Instructions to follow => List the full name of every person who appears in the From, To and Cc lines of the email about waiting for wal lsn replay.

Re: Implement waiting for wal lsn replay: reloaded

From: Xuneng Zhou <xunengzhou(at)gmail(dot)com>
To: Alexander Korotkov <aekorotkov(at)gmail(dot)com>, Álvaro Herrera <alvherre(at)alvh(dot)no-ip(dot)org>
Cc: Tomas Vondra <tomas(at)vondra(dot)me>, Yura Sokolov <y(dot)sokolov(at)postgrespro(dot)ru>, pgsql-hackers(at)lists(dot)postgresql(dot)org
Subject: Re: Implement waiting for wal lsn replay: reloaded
Date: 2025-08-07 15:00:50
Message-ID: CABPTF7U7_iYEXn3xeV29-xwFWqTc+2N4=CdL7qEzPPg=hv8eqA@mail.gmail.com
Views: Whole Thread | Raw Message | Download mbox | Resend email
Thread:
Lists: pgsql-hackers

Hi,

Thanks for working on this.

Given material =>
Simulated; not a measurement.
{"formula": "Ca3(BO3)2", "space_group": "R-3c", "property": "Seebeck coefficient against doping and temperature", "of": {"carriers": "holes"}, "method": {"name": "Boltzmann equation at a constant relaxation time, on r²SCAN's bands with spin–orbit coupling", "program": "The DFT code and BoltzTraP2 26.3.1"}, "notes": ["BoltzTraP2 interpolated the bands from 119 k-points that symmetry leaves distinct, and misses further points near the edges by about 1 meV.", "Each mass is that of one parabolic band with as many holes and the same conductivity or Seebeck coefficient.", "The values without an axis are for grains of all orientations side by side.", "While one sign of carrier conducts, the coefficient depends on how the relaxation time changes with energy, and not on its length. The second set of values has scattering in proportion to the density of states, which in doped crystals missed measurements by more, nearly always falling short, and sometimes had the wrong sign.", "Doping only moves the Fermi level in the static crystal's bands, which is crude at 10²¹ per cm³. Phonon drag and polarons are left out, and whether the crystal can be so doped or so heated isn't calculated.", "The remaining notes are on the crystal's structure and ground state.", "The gap in r²SCAN is typically 20 to 30% too narrow, by our tests."], "caution": "Some of these results are doubtful; see the notes after them.", "values": {"net_doping_per_cm3": [1e+18, 1e+19, 1e+20, 1e+21], "seebeck_coefficient_microvolt_per_K": {"300 K": [665, 466, 270, 96], "600 K": [740, 542, 344, 154], "900 K": [780, 581, 383, 188]}, "seebeck_coefficient_with_scattering_by_density_of_states_microvolt_per_K": {"300 K": [627, 429, 235, 65], "600 K": [699, 501, 303, 113], "900 K": [738, 540, 342, 146]}, "seebeck_coefficient_by_axis_microvolt_per_K": {"a": {"300 K": [664, 466, 269, 94], "600 K": [738, 539, 342, 150], "900 K": [774, 576, 378, 182]}, "c": {"300 K": [685, 487, 293, 132], "600 K": [794, 596, 399, 212], "900 K": [856, 658, 460, 267]}}, "conductivity_over_relaxation_time_1e18_per_ohm_m_s": {"300 K": [0.015, 0.15, 1.5, 14], "600 K": [0.013, 0.13, 1.3, 12], "900 K": [0.011, 0.11, 1.1, 9.8]}, "conductivity_over_relaxation_time_by_axis_1e18_per_ohm_m_s": {"a": {"300 K": [0.022, 0.22, 2.2, 20], "600 K": [0.019, 0.19, 1.9, 17], "900 K": [0.015, 0.15, 1.5, 14]}, "c": {"300 K": [0.0016, 0.016, 0.16, 1.8], "600 K": [0.0018, 0.018, 0.19, 2.0], "900 K": [0.002, 0.02, 0.2, 2.1]}}, "fermi_level_below_the_valence_band_top_eV": {"300 K": [-0.14, -0.08, -0.02, 0.08], "600 K": [-0.33, -0.21, -0.09, 0.05], "900 K": [-0.55, -0.37, -0.19, 0.01]}, "conductivity_mass_in_electron_masses": {"300 K": [1.8, 1.8, 1.8, 2.0], "600 K": [2.1, 2.1, 2.1, 2.3], "900 K": [2.6, 2.6, 2.6, 2.9]}, "seebeck_mass_in_electron_masses": {"300 K": [3.8, 3.8, 3.7, 3.4], "600 K": [3.4, 3.4, 3.4, 3.2], "900 K": [3.1, 3.1, 3.0, 2.9]}, "highest_power_factor_over_relaxation_time_1e10_W_per_m_K2_s": {"300 K": 15, "600 K": 29, "900 K": 34}, "doping_at_that_power_factor_per_cm3": {"300 K": 4e+20, "600 K": 8e+20, "900 K": 1e+21}, "seebeck_coefficient_at_that_power_factor_microvolt_per_K": {"300 K": 156, "600 K": 172, "900 K": 188}, "gap_of_these_bands_eV": 5.67}, "structure": {"cell": {"a": 8.624, "c": 11.773}, "sites": [["Ca", "18e", 0.3586, 0, 0.25], ["B", "12c", 0, 0, 0.1174], ["O", "36f", 0.0129, 0.1663, 0.385]], "relaxed_in": "r²SCAN", "starting_structure": "a measured one from the Crystallography Open Database"}, "ground_state": {"method": "r²SCAN", "program": "dft", "energy_above_hull_meV_per_atom": 0, "magnetic_order": "none"}, "notes_on_the_results": {"notes": ["The bands have a gap of 5.67 eV, against a gap of 5.67 eV without spin–orbit coupling.", "Within 0.3 eV of their top, the valence bands have maxima at Γ (one valley).", "The highest power factor is sought among the dopings of 10¹⁷ to 10²¹ per cm³ that give the coefficient the carriers' own sign, and leave the Fermi level within 0.5 eV of the gap. At 900 K it is still rising at one of those limits.", "The remaining notes are on the crystal's structure and ground state.", "Learned potentials relaxed some other structures of this formula and put them higher, and DFT didn't calculate them, so one may still be lower."], "on_the_method": {"known_error": "In our only tests with gaps over 1 eV in r²SCAN, on three oxides and TiCoSb, whose gaps reach 2.2 eV, it fell short of all 14 measured coefficients, typically by a third."}}, "run_times": {"this_property": ["r²SCAN+SOC single point with band energies, 3 runs (22 atoms, 50 k-points): from 14 s (bands at 26 k-points) to 59 s (bands at 101 k-points) on 16 vCPUs (AMD EPYC), summing to 89 s.", "BoltzTraP2, band interpolation and Boltzmann transport (22 atoms, 17 bands, 119 irreducible k-points): 5 s on 4 vCPUs (AMD EPYC).", "BoltzTraP2, band interpolation and search for valleys (22 atoms, 17 bands, 119 irreducible k-points): 3 s on 4 vCPUs (AMD EPYC).", "Together these used 24 vCPU-minutes."]}}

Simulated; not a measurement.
{"formula": "La5Ni2In", "space_group": "I4/mcm", "property": "relaxed structure and formation energy", "method": {"name": "r²SCAN", "program": "dft", "known_error": "On alloys and other crystals with few anions or none in our tests, it missed measured formation enthalpies by 0.05 eV per atom and volumes by 1.5% on average. Its competing phases and elements may have used any of our builds. Put on one zero, their energies agreed within 0.13 meV per atom in nine of ten, but about one magnetic run in fifty ended in another state."}, "notes": ["A learned potential took the relaxation's first steps, and DFT finished it. No distortion of lower symmetry was looked for, except any that an order of spins or orbitals brings, so the crystal may be unstable against one.", "The hull is built from a list of measured and predicted phases of these elements, in the same method. Most of those were relaxed by a learned potential and then loosely by DFT, which in a few left the potential's cell as it was.", "In our tests the cohesive energies of 22 transition metals missed by 0.4 eV per atom on average, and a compound carries its elements' errors in proportion.", "The states at the Fermi level are averaged over about 0.1 eV.", "A label such as La1 counts that element's sites, in the structure's order.", "The formation energy is relative to double hcp La, ferromagnetic fcc Ni and tetragonal In.", "Our list of phases has no other structure of this formula, so none was compared."], "caution": "Some of these results are doubtful; see the notes after them.", "values": {"formation_energy_eV_per_atom": -0.315, "energy_above_hull_meV_per_atom": 38, "cohesive_energy_eV_per_atom": 4.24, "band_gap_eV": 0.0, "states_at_fermi_level_per_eV_per_atom": 0.86, "unenhanced_sommerfeld_coefficient_mJ_per_K2_per_mol_of_atoms": 2.02, "density_g_per_cm3": 6.76, "volume_Å3_per_atom": 28.46, "magnetic_order": "ferromagnetic", "kind_of_order_is_decided_in_this_method": false, "net_moment_μB_per_formula_unit": 0.53, "dimensions_of_bonding": 3, "is_polar": false, "nearest_neighbours_Å": {"Ni–Ni": 2.8, "La–Ni": 2.95, "La–In": 3.45}, "neighbours": {"La1": "4 Ni at 3.22 Å, 2 In at 3.46 Å and 8 La at 3.59 Å", "La2": "3 Ni (2 at 2.95 and 1 at 3.15 Å), 2 In at 3.45 Å and 5 La (3 at 3.59, 1 at 3.75 and 1 at 3.83 Å)", "Ni": "1 Ni at 2.80 Å and 8 La (4 at 2.95, 2 at 3.15 and 2 at 3.22 Å)", "In": "10 La (8 at 3.45 and 2 at 3.46 Å)"}, "lowest_mixture_of_other_formulas": [{"formula": "La12Ni6In", "space_group": "Im-3", "share_of_atoms": 0.687, "formation_energy_eV_per_atom": -0.293, "structure_is_by_analogy": true}, {"formula": "La8NiIn3", "space_group": "P6_3mc", "share_of_atoms": 0.229, "formation_energy_eV_per_atom": -0.447, "structure_is_by_analogy": true}, {"formula": "La11Ni4In9", "space_group": "Cmmm", "share_of_atoms": 0.084, "formation_energy_eV_per_atom": -0.584, "structure_is_from": "the Materials Project"}], "energy_above_that_mixture_meV_per_atom": 38}, "structure": {"cell": {"a": 8.108, "c": 13.856}, "sites": [["La", "4c", 0, 0, 0], ["La", "16l", 0.1567, 0.6567, 0.1354], ["Ni", "8h", 0.3778, 0.8778, 0], ["In", "4a", 0, 0, 0.25]], "relaxed_in": "r²SCAN", "before_relaxation": {"source": "a calculated one from the Alexandria database", "space_group": "I4/mcm", "cell": {"a": 8.091, "c": 13.913}, "sites": [["La", "4c", 0, 0, 0], ["La", "16l", 0.1579, 0.6579, 0.1364], ["Ni", "8h", 0.3768, 0.8768, 0], ["In", "4a", 0, 0, 0.25]]}}, "notes_on_the_results": {"notes": ["In a separate calculation of its elastic constants at 0 K, a strain lowered the structure's energy, so it came out mechanically unstable. These values are for it undistorted.", "The relaxed crystal is itself among the listed phases, one built by analogy with a form of Er₅Ni₂In.", "The magnetic order is undecided, since the lowest states are too close to rank with confidence. DFT often gives a metal weak moments that the real one lacks, so this one's may not be real."]}, "run_times": {"relaxation_and_ground_state": ["The learned potential PET-OMat, first guess at the structure, which DFT may not use (16 atoms): 15 s on 4 vCPUs (AMD EPYC).", "r²SCAN single point, 7 runs (16 atoms): from 19 s (75 k-points, light settings) to 73 s (75 k-points, spin-polarised, light settings) on 4 vCPUs (AMD EPYC), summing to 6.0 min.", "r²SCAN single point, 5 runs (16 atoms, spin-polarised): from 22 s to 65 s (both of those: 75 k-points, light settings) on 16 vCPUs (AMD EPYC), summing to 4.0 min.", "r²SCAN relaxation, 2 runs (16 atoms): 19 s (200 k-points, 4 steps) and 46 s (5×5×5 k-mesh, spin-polarised, 5 steps) on 16 vCPUs (AMD EPYC).", "r²SCAN single point with band energies (16 atoms, 200 k-points, bands at 59 k-points, spin-polarised): 72 s on 16 vCPUs (AMD EPYC).", "Together these used 2.1 vCPU-hours."]}}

Written answer =>
- Xuneng Zhou
- Alexander Korotkov
- Álvaro Herrera
- Tomas Vondra
- Yura Sokolov